As the Isabel Bader Research Fellow in Textile Conservation at Queen’s University, January through March 2013, Patricia Ewer is researching a new way of evaluating the condition of textiles in museums and galleries. Her project involves developing a risk management system that will bridge preventive conservation, treatment conservation and exhibition planning. In doing so, Ewer addresses possible misconceptions about textiles as being difficult to display and the downsizing of museum textile departments. As part of her residency, Ewer is working closely with the Queen’s University Collection of Canadian Dress at the Agnes Etherington Art Centre and sharing her professional and academic expertise with Master of Art Conservation students.

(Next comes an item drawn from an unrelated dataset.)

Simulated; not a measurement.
{"material": "PdAs₂ on ZnSe(001)", "family": "metallic compounds on III–V and II–VI semiconductors", "design": {"semiconductor": "ZnSe", "face": "(001)", "contact": "PdAs2"}, "name": "PdAs₂ on ZnSe(001)", "semiconductor": "ZnSe", "semiconductor_face": "(001)", "contact": "PdAs2", "contact_structure": "relaxed from COD 9012346", "contact_space_group": "Pa-3", "spin": "none, so any magnetic order is left out", "terminating_element": null, "segregated_element": null, "method": "Periodic cells of alternating semiconductor and contact, each with two interfaces and its own orientation of the contact, which takes the strain. The learned potential PET-MAD chose each cell's endings and arrangement. Our DFT code then relaxed all but the semiconductor's middle in r²SCAN (PAW, 480 eV). A barrier joins r²SCAN's Fermi level to the bulk's HSE06 band edges through the electrostatic potential in that middle, with spin–orbit coupling in the valence edge. It and the interface energy are means of the cell's two interfaces. The interface energy is against the bulk semiconductor and the strained contact, whose strain energy is the learned potential's, at the chemical potentials given, which are in the middle of any range that is left free, and against the pure element for any added atoms. That with no reservoir has each cell at the potentials that favour it least, of those that the two crystals allow. A relaxation has settled once its forces are under 0.12 eV/Å and the next step promises under 0.03 eV, or once they are under 0.35 eV/Å and two steps have gained under 0.03 eV.", "check_against_measurements": {"summary": "This method failed its comparison with measurements on such contacts. Against 47 published barriers of cleanly laid contacts on III–V crystals, nearly all pure metals and two on an antimony-covered face, it was 0.30 eV off (root mean square), and 0.19 eV too low on average. The difference between two contacts on one crystal was 0.22 eV off, which is worse than the 0.17 eV of predicting none, though the difference between two semiconductors under one metal did beat that. These compounds, the ordered alloys and interface energies are unchecked. So these values are this method's, and aren't known to be a real contact's.", "properties": {}}, "notes": ["arsenic's chemical potential is against its layers as r²SCAN relaxed them, which lie much further apart than in grey arsenic", "every interface is clean and at 0 K; the search lets the outer 3 to 4 Å of each crystal mix, which for a reactive metal can take up most or all of the contact, as that may be only 11 Å thick", "the search is short and can miss the lowest arrangement, and the barriers have no image lowering or band bending", "the k-mesh is shifted to leave out the zone's centre, so states at a band's very edge aren't sampled; a negative barrier means that the Fermi level lies in the band, and its size is rough", "VASP supplied the band edges' small steps from the k-mesh to the true extrema, and the spin–orbit shift", "the comparison with measurements above has no II–VI crystal; in a separate one, electron barriers on ZnS, ZnTe and CdTe were nearly 0.4 eV too low"], "caution": "Some of these results are doubtful; see the notes after them.", "electron_barrier_eV": 1.6, "hole_barrier_eV": 0.69, "hse06_band_gap_eV": 2.29, "interface_energy_J_per_m2": 1.14, "interface_energy_with_no_reservoir_J_per_m2": 1.54, "values_are": "means over the cells", "cells_without_a_result": 0, "barrier_standard_error_eV": 0.15, "barrier_standard_error_is": "from these cells' scatter", "chemical_potentials_against_the_elements_eV": {"Zn": -0.85, "Se": -0.85, "Pd": -0.52, "As": -0.26}, "cells": [{"contact_face": "(100)", "contact_strains_percent": [5.1, 5.1], "area_angstrom2": 80.3, "formula": "As40Pd20Se44Zn43", "electron_barrier_eV": 1.88, "hole_barrier_eV": 0.41, "interface_energy_J_per_m2": 1.02, "rough_electron_barriers_at_the_semiconductors_upper_and_lower_faces_from_the_field_in_its_middle_eV": [2.04, 1.72], "k_mesh": [4, 4, 1], "largest_force_eV_per_angstrom": 0.041, "relaxation_settled": true, "thickest_mixed_layer_angstrom": 0.0, "contact_atoms": 60, "contact_atoms_over_3.6_angstrom_from_the_semiconductors": 42, "structure_from_the_learned_potential": {"lattice_angstrom": [[4.007, 8.015, 0.0], [-8.015, 4.007, 0.0], [3.156, -0.784, 39.989]], "species": ["As", "As", "As", "As", "As", "As", "As", "As", "As", "As", "As", "As", "Pd", "Pd", "Pd", "Pd", "Zn", "Zn", "Zn", "Se", "Se", "Se", "Se", "Se", "Zn", "Zn", "Zn", "Zn", "Zn", "Se", "Se", "Se", "Se", "Se", "Zn", "Zn", "Zn", "Zn", "Zn", "Se", "Se", "Se", "Se", "Se", "Zn", "Zn", "Zn", "Zn", "Zn", "Se", "Se", "Se", "Se", "Se", "Zn", "Zn", "Zn", "Zn", "Zn", "Se", "Se", "Se", "Se", "Se", "Zn", "Zn", "Zn", "Zn", "Zn", "Se", "Se", "Se", "Se", "Se", "Zn", "Zn", "Zn", "Zn", "Zn", "Se", "Se", "Se", "Se", "Se", "Zn", "Zn", "Zn", "Zn", "Zn", "Se", "Se", "Se", "Se", "Se", "Zn", "Zn", "Zn", "Zn", "Zn", "Se", "Se", "Se", "Se", "As", "As", "As", "As", "Pd", "Pd", "Pd", "Pd", "As", "As", "As", "As", "As", "As", "As", "As", "Pd", "Pd", "Pd", "Pd", "As", "As", "As", "As", "As", "As", "As", "As", "Pd", "Pd", "Pd", "Pd", "As", "As", "As", "As", "As", "As", "As", "As", "Pd", "Pd", "Pd", "Pd"], "cartesian_positions_angstrom": [[-3.288, 2.892, -17.074], [-2.987, 6.339, -17.088], [-5.294, 8.894, -17.061], [3.028, 8.322, -17.033], [-6.324, 6.386, -15.119], [-2.694, 10.969, -15.032], [-0.324, 8.466, 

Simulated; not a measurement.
{"formula": "C18H20N4NiO6", "space_group": "P-1", "property": "band gap", "method": {"name": "HSE06, without phonons or spin–orbit coupling", "program": "dft", "known_error": "In our tests on 44 magnetic insulators of 3d metals, HSE06 missed the measured gap, mostly an edge of absorption, by 0.7 eV on average, and was usually too wide."}, "notes": ["The least direct gap is taken within one spin.", "Excitations within a partly filled d shell can absorb light far below this gap.", "Coordinates of k are in the reciprocal axes of the conventional cell.", "The remaining notes are on the crystal's structure and ground state.", "r²SCAN+rVV10 can choose the wrong magnetic order, or give one to a crystal that really has none."], "caution": "The crystal's structure or ground state is in some doubt; see the notes after the results.", "values": {"band_gap_eV": 4.49, "gap_type": "indirect, but nearly direct", "valence_top_at": "zone-boundary point k = (0, 0, 0.5)", "conduction_bottom_at": "zone-boundary point k = (0.5, −0.5, 0)", "least_direct_gap_eV": 4.51, "least_direct_gap_at": "zone-boundary point k = (0.5, −0.5, 0)"}, "structure": {"cell": {"a": 6.825, "b": 8.489, "c": 8.704, "alpha": 100.89, "beta": 112.64, "gamma": 103.88}, "sites": [["N", "2i", 0.1317, 0.9873, 0.2497], ["N", "2i", 0.2637, 0.0652, 0.5393], ["H", "2i", 0.0715, 0.6474, 0.0701], ["H", "2i", 0.1674, 0.4453, 0.2361], ["H", "2i", 0.2752, 0.9765, 0.9022], ["H", "2i", 0.1806, 0.2366, 0.3939], ["H", "2i", 0.3148, 0.8494, 1.0087], ["H", "2i", 0.3166, 0.5347, 0.558], ["H", "2i", 0.3175, 0.1371, 0.6658], ["H", "2i", 0.3006, 0.526, 0.8607], ["H", "2i", 0.3748, 0.8263, 0.7245], ["H", "2i", 0.4843, 0.5354, 0.1735], ["Ni", "1a", 0, 0, 0], ["C", "2i", 0.1362, 0.6854, 0.2113], ["C", "2i", 0.1675, 0.8495, 0.3051], ["C", "2i", 0.1893, 0.5737, 0.3052], ["C", "2i", 0.191, 0.1116, 0.393], ["C", "2i", 0.2514, 0.8978, 0.4887], ["C", "2i", 0.2735, 0.6242, 0.4882], ["C", "2i", 0.3067, 0.7871, 0.5834], ["C", "2i", 0.3778, 0.2769, 0.0151], ["C", "2i", 0.4787, 0.5363, 0.9233], ["O", "2i", 0.1944, 0.8764, 0.9249], ["O", "2i", 0.2463, 0.2339, 0.0804], ["O", "2i", 0.4009, 0.1733, 0.9019]], "relaxed_in": "r²SCAN+rVV10", "starting_structure": "a measured one from the Crystallography Open Database"}, "ground_state": {"method": "r²SCAN+rVV10", "program": "dft", "energy_above_hull_meV_per_atom": 132, "band_gap_eV": 3.11, "magnetic_order": "ferromagnetic", "kind_of_order_is_decided_in_this_method": false}, "notes_on_the_results": {"notes": ["Both edges belong to the minority spin.", "The remaining notes are on the crystal's structure and ground state.", "The magnetic order is undecided, since the lowest states are too close to rank with confidence.", "The gap depends on the order: in r²SCAN+rVV10 and on the same k-points, another state, with opposed spins and no net moment, has a gap that is 0.14 eV wider."]}, "run_times": {"this_property": ["HSE06 single point with band energies (49 atoms, 18 k-points, bands at 9 k-points, spin-polarised): 98 s on 16 vCPUs (AMD EPYC)."]}}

Patricia Ewer recently co-authored and edited (with Frances Lennard) the book Textile Conservation: Advances in Practice (2010). She has served as Senior Conservator for the Midwest Art Conservation Center, Minneapolis, Minnesota, and as Treatment Conservation Manager at Historic Royal Palaces, Surrey, England. In 2002–2003, she was a Mellon Fellow in the Conservation Laboratory of the Michael C. Carlos Museum at Emory University, Atlanta and in 2002, the Quinque Fellow in Conservation and Preservation, Burrell Collection, Glasgow, Scotland. A long-standing member of the American Institute for the Conservation of Historic and Artistic Works, Ewer studied at the University of Minnesota, and has held conservation internships at the Metropolitan Museum of Art and the Minneapolis Institute of Arts. She is also owner/conservator of Textile Objects Conservation LLC, in Mound, Minnesota.

The Isabel Bader Research Fellowship in Textile Conservation is a research opportunity that promotes investigation in textile conservation and costume history. Through the generous support of Dr Isabel Bader, the Fellowship links two of Queen’s University’s most unique resources: the Queen’s University Collection of Canadian Dress at the Art Centre, which comprises over 2000 articles of fashion from the early 1800s to the 1970s, and the Master of Art Conservation Program, which offers Canada’s only graduate degree in conservation theory and treatment.